Table 2 shows the accuracy of the braille block detection. The braille blocks are almost accurately detected in case of the videos with the low capture angles. As the capture angle is larger, the far blocks are sometimes not detected or their types are incorrectly detected.
Capture angles | No. blocks | Correct detection | False detection | Not detected |
---|---|---|---|---|
25° | 431 | 414 | 15 | 2 |
30° | 532 | 505 | 22 | 5 |
35° | 641 | 588 | 38 | 15 |
The accuracy of the passage information recognition is shown in Table 3. The passage direction is almost recognized accurately for 25 degrees of the capture angle. When the capture angle is 30 or 35 degrees, the straight and crosswalk sections are well detected, but the recognition of the turn sections are sometimes wrong.
Table 4 shows the result of the obstacle object detection. The obstacle objects are accurately detected. However, the unlearned object cannot be detected.

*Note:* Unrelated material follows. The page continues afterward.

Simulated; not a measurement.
{"fragment": "SiH3", "formula": "SiH3", "covered_by": "Cl*, 7 in the cell, or 7.0 a nm²", "face": "Rh(111)", "about": "Part of a network of reactions for the thermal atomic layer deposition of Rh on itself. The slab was cut from the crystal at rev-vdW-DF2's lattice (a = 3.811 Å), and is 6.6 Å thick, with its lowest 50% of atoms held. In rev-vdW-DF2's tests of this slab with Cl, CO and an adatom, a finer k-mesh than the energies' moved an energy of adsorption by up to 0.01 eV (0.6%), a wider cell (where the site was the same) by 0.04 eV (2.1%), and more held layers by 0.06 eV (3.0%), where the percentages are of those energies' mean size. The clean slab has no moment in rev-vdW-DF2, but r²SCAN+rVV10 has a magnetic state that is 3 meV an atom lower, which isn't used.", "method": "Plane-wave PAW DFT in our DFT code. rev-vdW-DF2 made the structures and vibrations, from starts that learned potentials proposed, and r²SCAN+rVV10, optB88-vdW and RPBE are single points on those structures. optB88-vdW is close kin to rev-vdW-DF2, so their agreement shows little. RPBE has no dispersion, so it binds large fragments too weakly, to the slab and to each other. A star marks what is adsorbed. Energies are electronic, with no zero-point energy unless they say so. PET-MAD ran with D3 dispersion. The slab is Rh64, with its lowest 32 atoms held, in a cell of 1.01 nm² by 22.5 Å, with a dipole correction. Its k-mesh is 2×2 shifted for structures and 3×3 shifted for energies, which are extrapolated from a Gaussian smearing of 0.2 eV. Each energy had a search for lower electronic states. rev-vdW-DF2's also tested for a magnet, and the other methods have spin only where it found one. In a bond or a structure the slab's atoms are marked (s) and the layer's (l), and z is from the slab's highest atom under the layer alone. Atoms count as bonded within 1.22 times the sum of their covalent radii plus 0.1 Å, and hollows of different stacking aren't told apart. The layer's copies are spectators, and whatever the equation names is added to them. Every structure has that same count, which stay whole on the slab but are arranged anew, and its energy is taken against the layer alone, as its own search arranged it, which needn't be the lowest way. What is added can squeeze the spectators into the rest of a small cell, which can cost more than on a wide face at this coverage. Only a metal atom that is added, bare or in a complex, may bond to spectators, and not if one of its ligands is their like. Any other bond to one counts as another species, and so as another step. Whether such a layer would form, or last at a process's temperature, isn't tested here.", "the_layer_alone_in_rev-vdW-DF2": {"copies_by_their_bonds": {"Cl to 2 Rh": 5, "Cl to 3 Rh": 2}}, "known_errors": ["Against 9 binding energies of H, O and small molecules on Ru, Rh and Ir, derived from measurements, the mean absolute error was 0.33 eV (29% of the mean size) in rev-vdW-DF2, 0.49 (43%) in r²SCAN+rVV10, 0.33 (29%) in optB88-vdW and 0.29 (25%) in RPBE. In rev-vdW-DF2, all of them were too strong. RPBE's error is mostly that of NH₃ and two alkanes, which it binds too weakly or not at all. In rev-vdW-DF2, 7 differences between them of over 0.2 eV (0.61 on average) were 25% off, and 100% had the right sign. So rev-vdW-DF2 missed our pass mark (0.2 eV and 25%, with differences under 50% off and 85% right in sign). Trends between faces are barely tested. No measured case had a halogen, a precursor or a large ligand, or was on Mo or a compound.", "That check is of clean faces. Among spectators only two values were checked, water's binding among O on Ru and CO's barrier to burning among O on Rh (with 0.44 of a layer, against the measured 0.5), and the mean absolute error was 0.18 eV (20% of the mean size) in rev-vdW-DF2, 0.33 (37%) in r²SCAN+rVV10, 0.18 (21%) in optB88-vdW and 0.27 (30%) in RPBE. These are too few for a pass.", "A lower arrangement may exist. For 28 of 280 early fragments on covered faces, a saddle's descent lay over 0.07 eV below the search's state: for two large precursors by about 1 eV, or a third of their binding, and otherwise by up to 0.4 eV.", "Of 161 random states and tops on covered faces, a search twice as long from another seed found one lower by over 0.1 eV for 29 (18%), by 1.12 eV at most, and only a higher one for 25. It found one for 1 of the 2 that had none.", "In 14 random cases with no spin in the narrower cells, VASP's r²SCAN+rVV10 gave the saddles' heights over their two ends within 0.008 eV of this program's on average (1.0% of their mean size), and 0.04 eV at worst."], "search": "The learned potential PET-MAD relaxed 72 starts, and then 32 changes to the lowest. Some were set aside, as it bonded to a spectator (24 starts); a spectator rose out of contact with the slab (1 start). Another learned potential relaxed the lowest again. DFT relaxed 5 of the proposed structures.", "reaction": "SiH4(g) → SiH3* + 0.5 H2(g)", "its_energy_eV": {"covered": {"rev-vdW-DF2": -1.02, "r²SCAN+rVV10": -1.24, "optB88-vdW": -0.83, "RPBE": -0.12, "range": "1.12 eV, 140% of their mean size (0.41 eV without RPBE)", "signs": "agree"}}, "in_rev-vdW-DF2": {"bonded": "Si to 3 Rh; H to 1 Rh (×2)", "bonds_to_the_slab_Å": {"Si1–Rh(s)": [2.29, 2.31, 2.34], "H3–Rh(s)": [1.67], "H4–Rh(s)": [1.63]}, "own_bonds_Å": {"Si1–H2": 1.49, "Si1–H3": 1.74, "Si1–H4": 1.84}, "bader_charge_e": 0.83, "bader_charges_e": {"Si1": 1.94, "H2": -0.59, "H3": -0.32, "H4": -0.2}, "work_function_eV": {"the_layer_alone": 5.65, "with_it": 5.54}, "wavenumbers_cm-1": "208 245 331 359 440 540 543 736 1015 1679 1797 2172", "to_the_nearest_spectators_Å": ["H3–Cl(l) 2.50", "Si1–Cl(l) 3.08", "H4–Cl(l) 3.12"], "structure_Å": "Si1 0.00 0.00 1.72; H2 0.08 0.15 3.19; H3 -1.49 -0.89 1.68; H4 1.38 -1.20 1.58; Rh(s) -1.44 -0.74 0.02; Rh(s) 1.31 -0.77 0.01; Rh(s) -0.08 1.68 0.13; Cl(l) -3.68 -2.02 2.02; Cl(l) -0.73 2.97 2.06; Cl(l) 0.57 -4.19 2.00"}, "notes": ["On the clean face it relaxed to 3 H* + Si*."], "doubts": ["Some of these results are doubtful; see the notes after them."], "notes_on_the_results": {"doubts": ["In rev-vdW-DF2 3 of 5 starts of SiH3* didn't stay as they were. The lowest of those bonded to a spectator, or changed or pushed off one, 0.48 eV below the given state, which may be short-lived."]}, "run_times": ["a search for a fragment's layers with the learned potential PET-MAD (80 atoms): 1,320 s on 16 vCPUs (AMD EPYC).", "anneals by molecular dynamics, and relaxations with a learned potential, and not DFT (71 atoms): 82 s on one shared H100.", "relaxations with a learned potential, and not DFT, 2 runs (71 to 75 atoms): 2 s each on one shared H100.", "rev-vdW-DF2 relaxation of a slab in our DFT code, 9 runs (71 to 75 atoms): 32 to 468 s each on 16 vCPUs (AMD EPYC, Intel Xeon).", "rev-vdW-DF2 single point on a slab in our DFT code, with a search for lower electronic states, 3 runs (71 to 75 atoms): 17 to 310 s each on 16 vCPUs (AMD EPYC).", "a search for a fragment's poses with the learned potential PET-MAD (68 atoms): 138 s on 16 vCPUs (AMD EPYC).", "a search for a fragment's poses among spectators with the learned potential PET-MAD (75 atoms): 415 s on 16 vCPUs (Intel Xeon).", "r²SCAN+rVV10 single point on a slab in our DFT code, with a search for lower electronic states, 2 runs (71 to 75 atoms): 145 to 149 s each on 16 vCPUs (AMD EPYC).", "optB88-vdW single point on a slab in our DFT code, with a search for lower electronic states, 2 runs (71 to 75 atoms): 42 to 63 s each on 16 vCPUs (AMD EPYC).", "RPBE single point on a slab in our DFT code, with a search for lower electronic states, 2 runs (71 to 75 atoms): 35 to 42 s each on 16 vCPUs (AMD EPYC).", "rev-vdW-DF2 force constants of an adsorbate by finite differences in our DFT code (75 atoms): 262 s on 16 vCPUs (AMD EPYC)."]}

In order to solve this problem, more various types of obstacle objects need to be trained in the network.
V. CONCLUSION
In this paper, we proposed the recognition method of the passage information about the sidewalk by detecting the braille block through deep learning. The braille blocks and the obstacles were individually detected by YOLOv7. The passage information about the sidewalk was recognized by analyzing the placement of the braille blocks. Either the passage information or the warning information about the obstacles was guided by voice for the visually impaired person. In the simulation results, the accuracy of the passage information recognition was about 85%. The proposed method may be helped for not only the guidance for the visually impaired person but also autonomous driving of robots on the sidewalk.